Crossref incident

Networking Issues at our Data centre

Crossref experienced a major incident on April 30, 2025 affecting Public REST API and Crossref website and 1 more component, lasting 14h 18m. The incident has been resolved; the full update timeline is below.

Started: Apr 30, 2025, 12:35 PM UTC
Resolved: May 01, 2025, 02:54 AM UTC
Duration: 14h 18m
Detected by Pingoru: Apr 30, 2025, 12:35 PM UTC

Affected components

Public REST APICrossref websitedeliberately-unreliable serverPlus REST APIAdmin toolHandle serversPolite REST APICrossref supportPlus OAI-PMHDemo Auth

Update timeline

investigating Apr 30, 2025, 12:35 PM UTC

We are currently experiencing network problems at our data centre which has caused both our doi and api domains to be inaccessible.
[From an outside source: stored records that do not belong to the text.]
Properties predicted by machine learning for real and hypothetical materials (not first-principles results)

With ML-DFT (r2SCAN), we obtain for orthorhombic CoTe2O5 (Pbcn, orthorhombic) an average lattice thermal conductivity κL at 300 K without isotope scattering (Boltzmann transport equation, r2SCAN) of 2.16 W/mK. With ML-r²SCAN+rVV10, we obtain for a-Sn–P–Al–O (18.7 at.% Sn, 8.8 at.% P, 5.2 at.% Al and 67.3 at.% O) (remark: a learned potential made the glass) a density of 4.88 g/cm³. With ML-r²SCAN+rVV10, we obtain for amorphous Ti60Ca22Pb18 oxide (remark: a learned potential made the glass) an energy of formation of -3.08 eV per atom. Calculations on the neutral point defect V_{O} in cubic Ba2InTiO6 (Fm-3m, cubic) (in the oxygen-rich limit) with ML-DFT (r2SCAN) yield an energy of formation of -0.36 eV. With ML-r²SCAN+U, we obtain for monoclinic La2SrPtO6 (P2_1/c, monoclinic) a conduction-band effective mass of 2.30 m_0. With ML-r²SCAN+U, we obtain for triclinic InW3(PO4)6 (P1, triclinic) a conduction-band effective mass of 7.2 m_0. With ML-DD-RSH-CAM, we obtain for Au vacancy in La3AuGeS7 (P63) (remark: further charges may be stable) a charge-state transition level (+/0) referenced to the VBM of 0.51 eV. With ML-HSE06 + spin-orbit coupling, we obtain for the Zn0.75Mg0.25S0.4375Se0.5625/In0.0625Al0.4375Ga0.5As heterojunction, pseudomorphic on GaAs(001) (remark: this method failed a lab check) a valence band lineup (Zn0.75Mg0.25S0.4375Se0.5625 measured from In0.0625Al0.4375Ga0.5As) of -1.19 eV. With ML-r²SCAN+rVV10, we obtain for the monoclinic CuHgPO4 (100) surface (C2/m, monoclinic) a valence band maximum below the vacuum level of 6.45 eV. Calculations on the monoclinic Cu2Hg2CdBe3Sc2Te10 (111) surface (C2, monoclinic) with ML-r²SCAN+rVV10 yield a surface energy per unit area of 0.48 J/m2. With ML-hybrid DFT (HSE06), we obtain for CdCr2Se4 (C2/m) an estimated band-gap energy of 0.92 eV. Calculations on hexagonal Hf6RhSi2 (P-62m, hexagonal) with ML-DFT (r2SCAN) yield a bulk modulus B0 of 145 GPa. Calculations on a-Te–La–O–N (34.5 at.% Te, 4.7 at.% La, 30.4 at.% O and 30.4 at.% N) with ML-r²SCAN with HSE06's shift (remark: a learned potential made the glass; this method failed a lab check) yield an estimated Tauc bandgap Eg of 2.56 eV. Calculations on tetragonal BaCo2Nb2O8 (I4_1/acd, tetragonal) with ML-hybrid DFT (HSE06) yield an estimated band-gap energy of 4.16 eV. Calculations on GaAs(110) with a VGe2 overlayer with ML-DFT (r2SCAN) yield an interfacial energy σ of 1.09 J/m2. Calculations on the orthorhombic Ta2Mo3B6 (130) surface (Cmmm, orthorhombic) with ML-DFT (r2SCAN) yield a surface energy per unit area of 2.52 J/m2.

According to ML-r²SCAN+U, Co5O8 (C2) has an average electron effective mass of 3.3 m0. At the ML-r²SCAN+rVV10 level, bilayer Os2SiTe4 (remark: this method failed a lab check) shows a work of separation of 0.416 J m⁻². According to ML-r2SCAN, amorphous W30B60N10 (remark: a learned potential made the glass; the modulus is about 15% above a fully relaxed glass's) has a Young's modulus E of 273 GPa. At the ML-r2SCAN level, Ta3Ni8Al (P3m1) shows a plasma energy of 2.23 eV. According to ML-r²SCAN+rVV10, Tl2CaCeO4 (P2/m) has a mh* of 0.78 m0. According to ML-r2SCAN, Cs7SbTe2 (Cmc21) has an optical dielectric constant calculated with r2SCAN of 4.81. At the ML-r2SCAN level, the (10-12) surface of Re2OsC (P63/mmc) shows an E_vac − EF of 4.91 eV. According to ML-r²SCAN+rVV10, a-Hf-Zr-O-N (cation ratio Hf:Zr = 59:41, N/(N+O) = 0.13) (remark: a learned potential made the glass) has a formation energy of -3.41 eV/atom. According to ML-r²SCAN+rVV10, a-Si0.68P0.32Ox (remark: a learned potential made the glass) has a formation energy of -2.72 eV/atom. According to ML-HSE06 + SOC, a Zn0.4375Cd0.5625Se/Hg0.5Zn0.5Se heterostructure (substrate: GaP0.3125Sb0.6875(001)) (remark: this method failed a lab check) has a valence band offset Ev(Zn0.4375Cd0.5625Se) − Ev(Hg0.5Zn0.5Se) of -0.25 eV. According to ML-r²SCAN with HSE06's shift, a-Sn0.6Ga0.33Zn0.07Ox (remark: a learned potential made the glass; this method failed a lab check) has an estimated E_Tauc of 2.40 eV. According to ML-r²SCAN+rVV10, Mg3Sb5Te9S (P1) has an elastic shear modulus of 13.2 GPa. At the ML-r²SCAN+D3 level, amorphous Sb17As11Te38Se34 (remark: a learned potential made the glass) shows a formation energy of -0.01 eV/atom. According to ML-HSE06, the (110) surface of KCdPO4·H2O (Pmn21) (from the bulk band edges) has an ionization potential (IP) of 6.88 eV. According to ML-r²SCAN+rVV10 with HSE06 band edges, I41/amd Sn(110) on I-42d MgSnP2(110) (remark: this method failed a lab check) has a Schottky barrier height for electrons of 0.86 eV. At the ML-r²SCANh level, LiBiAs4O4F16 (C2) shows a static dielectric constant of 6.45.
Estimates, from a fitted model

For each compound: ML-estimated fundamental band gap [electron-volts]; ML-estimated melting point T_m [K]; ML-estimated volume per atom [Å³]; ML-estimated highest optical phonon frequency [cm⁻¹]; ML-estimated static dielectric constant
CuGa₀.₉Cr₀.₁S₂: 2.22 1406 18.77 390 10
C2/m AgAuO₂: 1.48 995 13.99 590 10
CaCr0.95Fe0.05O4: 2.30 1493 13.92 930 7.8
Zn₀.₃₇Mn₂.₆₃O₄: 2.22 1751 10.72 670 12
HgTe₀.₉₆W₀.₀₄Br: 1.96 632 32.2 240 21
P2₁/m Gd₆Ir₂S₇O₆: 1.72 1946 17.24 560 16
InMn₀.₀₄Sn₀.₉₆AsSe: 0.52 935 27.1 230 20
Mg₆SeS₅: 4.89 1905 18.16 330 15
YAgSe₂: 1.86 1394 24.8 200 15
Bi₁.₉Sb₀.₁S₃: 1.27 1007 25.1 300 80
Ba₂Zn₀.₁₈₄B₂Hg₀.₀₁₆S₅.₂: 3.38 1196 23.8 990 9
NdScZnS₄: 2.22 1595 22.0 380 16
EuCdCrSe4: 1.19 1338 24.6 260 15
Ba₃Eu₄O₉: 3.60 2209 17.20 510 22
Rb₂Ag₄O₃: 2.14 977 21.8 550 8.0
Sc₀.₀₈Y₀.₉₂WN₃: 1.78 1891 13.66 960 22
LiZn₀.₂₂W₁.₇₈O₆: 3.66 1245 11.47 970 16
Tl₀.₃In₀.₈Sn₀.₇Se₂: 1.18 923 27.3 190 53
O₇Sb₂Sn₂: 3.32 1324 13.80 790 18
Cd0.58Hg0.42Se: 0.76 1216 28.3 200 15
AgBSeO: 2.65 850 17.51 1500 8
Na₅MnNb₉Ge₂O₃₀: 2.67 1400 12.53 930 23
In₃GeSbTe₇: 0.75 843 32.8 200 41
Bi0.4Y0.6VO4: 2.68 1598 13.49 900 22
PbTe0.9Se0.1: 0.26 1160 32.8 40 380
Cs4CoCu2GeO6: 2.50 1068 21.7 830 8
Nd2SI2O11: 4.50 1183 14.94 1000 11
Sm₃CoGa₀.₉₄Al₀.₀₆S₇: 1.59 1576 21.0 410 15
BaZrS₁.₃₃Se₁.₆₇: 1.47 1705 26.5 350 59
Zn2TeO3: 3.10 1299 15.09 640 11
Rb₃Sn₅Br₃F₁₀: 3.87 640 22.6 420 15
La₂VMgO₆: 1.05 2212 11.98 710 24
Estimates, from a fitted model

For each compound: ML-estimated bandgap [electron volts]; ML-estimated mean atomic volume [Å³]
AlAs0.94Sb0.06, 2.0 23.1
RbPb2I5 (No. 140), 2.5 40.4
LaTe0.5Se0.5Br, 2.3 31.6
C0.9B0.1, 3.7 6.60
As2NaNb, 0.8 22.5
Rb2MgGe3Se8, 2.1 29.5
K2.4Rb0.6SmSb2S8, 2.1 28.9
CsHf1.44W0.56O6, 3.6 15.60
La0.37Ba0.63TiO3, 3.3 12.84
Mo0.83Ti0.17S2, 1.2 17.67
Ga0.4Al1.6O3 (C2/m), 6.8 9.51
TaCu3Se3.8Te0.2, 2.3 22.5
ZrK4Se4, 2.8 34.4
Ca2FeBrO3, 2.2 15.35
CsGd9Cd4Se18, 2.0 28.7
Zr0.02Ge0.98Se, 1.1 23.1
In4GeSe7 (Pc), 1.8 27.6
Rb0.25Na0.75HF2, 10.1 12.66
Mg0.99Rh0.01SiAs2, 1.9 23.1
TiKS2, 1.1 20.9
LuBi(FeO3)2, 1.8 11.83
NaGaHg2S4, 2.3 24.0
NiMoO3, 1.4 10.19
Be2GeSe4, 2.1 20.6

Output of a DFT surrogate for possibly hypothetical materials (not calculations)

When RbTlThCl6 (P-31c) is calculated with ML-r²SCAN+rVV10 shifted to the HSE06 gap, the refractive index at 589 nm (across c) is 1.74.
When LaCeH2S2 (P-6m2) is calculated with ML-r²SCAN shifted to the HSE06 gap, the refractive index at 589 nm (across c) is 2.50.
When VAlO4 (I-4) is calculated with ML-r²SCAN shifted to the HSE06 gap, the refractive index at 589 nm (across c) is 1.66.
When Sr2PdIrO6 (I4/m) is calculated with ML-r²SCAN shifted to the HSE06 gap, the refractive index at 589 nm (across c) is 3.95.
ML estimates for real and hypothetical materials.

According to ML-DFT (r2SCAN), ScZrP2 (P4/mmm) has a maximum plasma frequency of 5.4 eV. At the ML-DFT (r2SCAN) level, Al₂AgCa₆ (P-3m1, no. 164) shows a maximum plasma frequency of 2.5 eV. At the ML-DFT (r2SCAN) level, Ba6Ag2In (Immm) shows a maximum plasma frequency of 1.6 eV. According to ML-DFT (r2SCAN), Au₄Pt₁₄In₉La₈Ca₇ (P-1, no. 2) has a maximum plasma frequency of 3.3 eV. At the ML-DFT (r2SCAN) level, BaSr2V2Sn2 (Immm) shows a maximum plasma frequency of 1.9 eV. According to ML-DFT (r2SCAN), Co5Pd (P-3) has a maximum plasma frequency of 6.5 eV. At the ML-DFT (r2SCAN) level, Zn₂RhSr₃ (Cmmm, no. 65) shows a maximum plasma frequency of 4.2 eV. According to ML-DFT (r2SCAN), Ge₈Ga (I4/mmm, no. 139) has a maximum plasma frequency of 5.2 eV. At the ML-DFT (r2SCAN) level, NiGaZnNb₃Hf₃ (Cm, no. 8) shows a maximum plasma frequency of 4.0 eV. According to ML-DFT (r2SCAN), AlIrGe (Amm2, no. 38) has a maximum plasma frequency of 5.8 eV. According to ML-DFT (r2SCAN), Cu₅Al₃Ti₃Lu₂ (Pmm2, no. 25) has a maximum plasma frequency of 2.7 eV. At the ML-DFT (r2SCAN) level, V2SiPt8 (P3) shows a maximum plasma frequency of 2.6 eV.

{"formula": "amorphous SiO2/HfO2 with an oxide layer of 50% Lu and 50% W, at 3.6×10¹⁴ cations/cm²", "xc": "ML-r²SCAN", "remark": "a learned potential made the glass; this method failed a lab check; the HfO2 is largely crystalline", "gate threshold voltage shift [V]": -0.099}
{"formula": "amorphous SiO2/HfO2 stack with an oxide layer whose cations are 50% technetium and 50% scandium", "xc": "ML-r²SCAN", "remark": "a learned potential made the glass; this method failed a lab check; the HfO2 is largely crystalline", "gate threshold voltage shift [V]": -0.208}
{"formula": "amorphous SiO2/HfO2 with an oxide layer of 75% Be and 25% Bi", "xc": "ML-r²SCAN", "remark": "a learned potential made the glass; this method failed a lab check; the HfO2 is largely crystalline", "gate threshold voltage shift [V]": -0.178}
{"formula": "amorphous SiO2/HfO2 stack with an oxide layer whose cations are 75% germanium and 25% actinium", "xc": "ML-r²SCAN", "remark": "a learned potential made the glass; this method failed a lab check; the HfO2 is largely crystalline", "gate threshold voltage shift [V]": -0.255}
compound; symmetry; functional; result
film of rutile-type RuO2(100) on hexagonal Zr5Ge3(0001); -; ML-r²SCAN+rVV10; work function of RuO2 minus that of Zr5Ge3 2.77 eV
film of cubic BeSe(100) on orthorhombic Gd3NbO7(111), fit 4; -; ML-r²SCAN+rVV10; potential step due to the interface dipole 1.61 eV
Ba2CaNi3Ge3; P21/c; ML-DFT-r2SCAN; relative change in magnetic moment per unit volumetric strain, (dM/M)/(dV/V) 2.03
monoclinic Al1 Sr2 Y3 Zn30; C2/m, no. 12; ML-DFT-r2SCAN; second-order elastic constant C66 55.0 GPa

We are working on this as a matter of urgency and will post more when we know it.
investigating Apr 30, 2025, 02:11 PM UTC

We are continuing to investigate this issue.
investigating Apr 30, 2025, 03:22 PM UTC

We are continuing to investigate this issue.
identified Apr 30, 2025, 04:00 PM UTC

The issue has been identified and a fix is being implemented.
identified Apr 30, 2025, 06:02 PM UTC

We are continuing to work on a fix for this issue. Any metadata registration attempts sent to us are failing with a network timeout. Unfortunately, that means anything submitted to us during this downtime will need to resubmitted to us when the system is restored. -IF
identified Apr 30, 2025, 08:12 PM UTC

We are continuing to work on a fix for this issue.
identified Apr 30, 2025, 09:41 PM UTC

Our infrastructure team continues to work on a fix for this issue. -IF
monitoring Apr 30, 2025, 11:16 PM UTC

A fix has been implemented and we are monitoring the results.
resolved May 01, 2025, 02:54 AM UTC

This incident has been resolved.
postmortem May 01, 2025, 11:31 PM UTC

### Summary of incident and impact On 30th April at 11:30 UTC, we were alerted by our monitoring tools that our physical data centre was down, meaning all services that go through the data centre were out of action. Essentially all Crossref services were affected: all content registration and helper tools \(web deposit form, record registration form, STQ, etc.\), the REST API, OAI-PMH, reports, and our website. Members who tried to deposit metadata during this time received a network error and will now need to re-try their metadata submissions. Existing DOIs still resolved during this time. Because the REST API already runs in the cloud \(though traffic to it is routed through the data centre first\), we updated the routing for the REST API to bypass the data centre, restoring REST API service at approximately 15:00 UTC. The rest of the services were restored at approximately 23:00 UTC. Updating the routing of the REST API had a knock-on effect of disrupting deposits for our members using the Crossref OJS plugin, beginning when the rest of the services were restored. The issue was resolved with additional routing changes on 1 May at approximately 16:00 UTC. OJS users who use the Crossref plugin and attempted deposits during this time received a failure notification and will need to resubmit. ### Root cause Once our staff arrived at the data centre, we determined the primary firewall hardware had failed. The secondary firewall had also failed previously, but that failure had gone unacknowledged. ### Resolution We obtained and configured a new firewall and restored services. ### Next Steps We’ll obtain additional backup firewalls to have on hand in the event of another failure. We are already in the process of moving all of our services to the cloud and out of the physical data centre, so this incident is a great reminder \(if we needed one!\) of the importance of this project.